ISAACSON: What — leaving aside the economic threat for the moment, what is the real threat from China? Are they an expansionist nation? Are they going to build aircraft carriers to compete with the ones that you commanded?

MULLIN: They’re not going to build aircraft carriers as big or competitive from a warfighting standpoint as we have, but they’re building them. And they consider that to be a really critical part of their expansionism if you will. I actually heard a presentation from Bob Kagan two years ago that talked about what China was doing in the South China Sea. And the analysis that he used was the United States in the Caribbean in the early 1900s. They were focusing on their waters, close by, stabilizing that, getting control of that, from which we then started to project power. Some in World War I and certainly massively in World War II and ever since. That they’re using that example. They want to get control of the South China Sea. Four of the five top economies in the world are out there. It needs to be stable. They think they own it. And I think — and they have started to expand. And they may say they’re not an expansionist power, but in terms of engagement around the world and if you go to any continent in the world, there are a lot of Chinese investments right now. So — and with that will be a requirement to secure them. And that’s going to be an expanded military to do that, that’s natural. That’s what we’ve done. And I think the relation — I think our relationship, U.S. and China’s relationship, is the most important relationship in the 21st Century between two countries, mostly driven by the economies, and the militaries will follow. I also am not a fan of Xi Jinping. I mean they’ve made him, you know, basically the head of the place for life. He’s consolidated power. He’s very, very strong. He has his own challenges. He’s still got 800 million people that are in need there, and he’s got to figure out a way to bring that up, create more middle class. It’s interesting that his future really, I think — China’s future resides in that middle class as we here in the United States continue to hollow out our own middle class. And I think we’ve got to reverse that part of who we are and then figure out how to make it work together with China. And I’m much more hawkish on China than I was a few years ago because we’ve given Xi Jinping a lot of runway, and he’s taken advantage of it. We need to draw a line in the sands and say that’s it.

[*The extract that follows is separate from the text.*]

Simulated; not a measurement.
{"formula": "LaI3", "space_group": "Cmcm", "property": "band gap", "method": {"name": "HSE06, without phonons or spin–orbit coupling, but for the values that name the coupling", "program": "dft", "known_error": "In our tests on 150 semiconductors to which it gave 1 to 4 eV, HSE06 missed the measured gap by 0.3 eV on average, and was up to about 1 eV too narrow in ionic ones."}, "notes": ["HSE06's band edges were sought on its k-mesh, at points where the ground state's bands lie at or near their edges, and where its own levels pointed to a narrower gap. So a place that symmetry doesn't fix is usually taken from those bands, and is only rough.", "The change that spin–orbit coupling makes to the gap is from HSE06 made self-consistent with it.", "In our tests on 16 gaps under 4 eV, HSE06 with the coupling was 0.2 eV narrower than measured on average, and it can be 1 eV narrower in an ionic crystal.", "Coordinates of k are in the reciprocal axes of the conventional cell."], "values": {"band_gap_eV": 2.65, "gap_type": "indirect", "valence_top_at": "Γ", "conduction_bottom_at": "zone-boundary point k = (0, 1, 0)", "least_direct_gap_eV": 2.89, "least_direct_gap_at": "near k = (0, 0.67, 0)", "band_gap_with_spin_orbit_eV": 2.38, "least_direct_gap_with_spin_orbit_eV": 2.7}, "measured": ["Measured: band gap 3.3 eV."], "structure": {"cell": {"a": 4.43, "b": 14.004, "c": 10.072}, "sites": [["La", "4c", 0, 0.243, 0.25], ["I", "4c", 0, 0.5789, 0.25], ["I", "8f", 0, 0.144, 0.5645]], "relaxed_in": "r²SCAN+rVV10", "starting_structure": "a calculated one from the Materials Project"}, "ground_state": {"method": "r²SCAN+rVV10", "program": "dft", "energy_above_hull_meV_per_atom": 0, "band_gap_eV": 2.16, "band_gap_with_spin_orbit_eV": 1.94, "magnetic_order": "none"}, "run_times": {"this_property": ["HSE06 single point with band energies, 2 runs (8 atoms): 14 s (12 k-points, bands at 1 k-point) and 30 s (45 k-points, bands at 5 k-points) on 16 vCPUs (AMD EPYC).", "HSE06+SOC single point with band energies (8 atoms, 12 k-points, bands at 1 k-point): 2.1 min on 16 vCPUs (AMD EPYC).", "Together these used 45 vCPU-minutes."]}}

ISAACSON: You’ve painted a somewhat bleak view of America and America in the world. What should America be doing right now to get it right?

MULLIN: Well, I think we have to, first of all, recognize where we are. As a kid of the ’60s and ’70s, we’ve been through tougher times. I mean I remember that. The bombings, the race riots, the social revolution, you know, a president who certainly lied and resigned, if you will, in President Nixon. So I ‘don’t — it’s different now, but at the same time, in terms of intensity and where we are in the overall crisis and evolution, I don’t think we’re close to that. We’re moving in that direction. And I don’t see us on the upswing. I see us in decline, quite frankly. It’s almost like a failing company. You can kind of see it happening. I think the question for America is will leaders step up and pull us out of that downward spiral before we crash or have some catastrophic event that galvanizes the American people and out of that some leader rises, he or she, that says, OK, here we’re going to go and the American people align themselves with that leader. And I think that’s really where we are. The indicators are not positive right now. Doesn’t mean everything’s bad. We’re a country of incredible wealth, incredible resources, incredible innovation, and incredible leadership. We just need to bring all that to bear, recognizing where we are right now to get us headed in the right direction.

ISAACSON: Admiral Mullin, thank you for being with us.

MULLIN: Thanks, Walt. Good to be with you.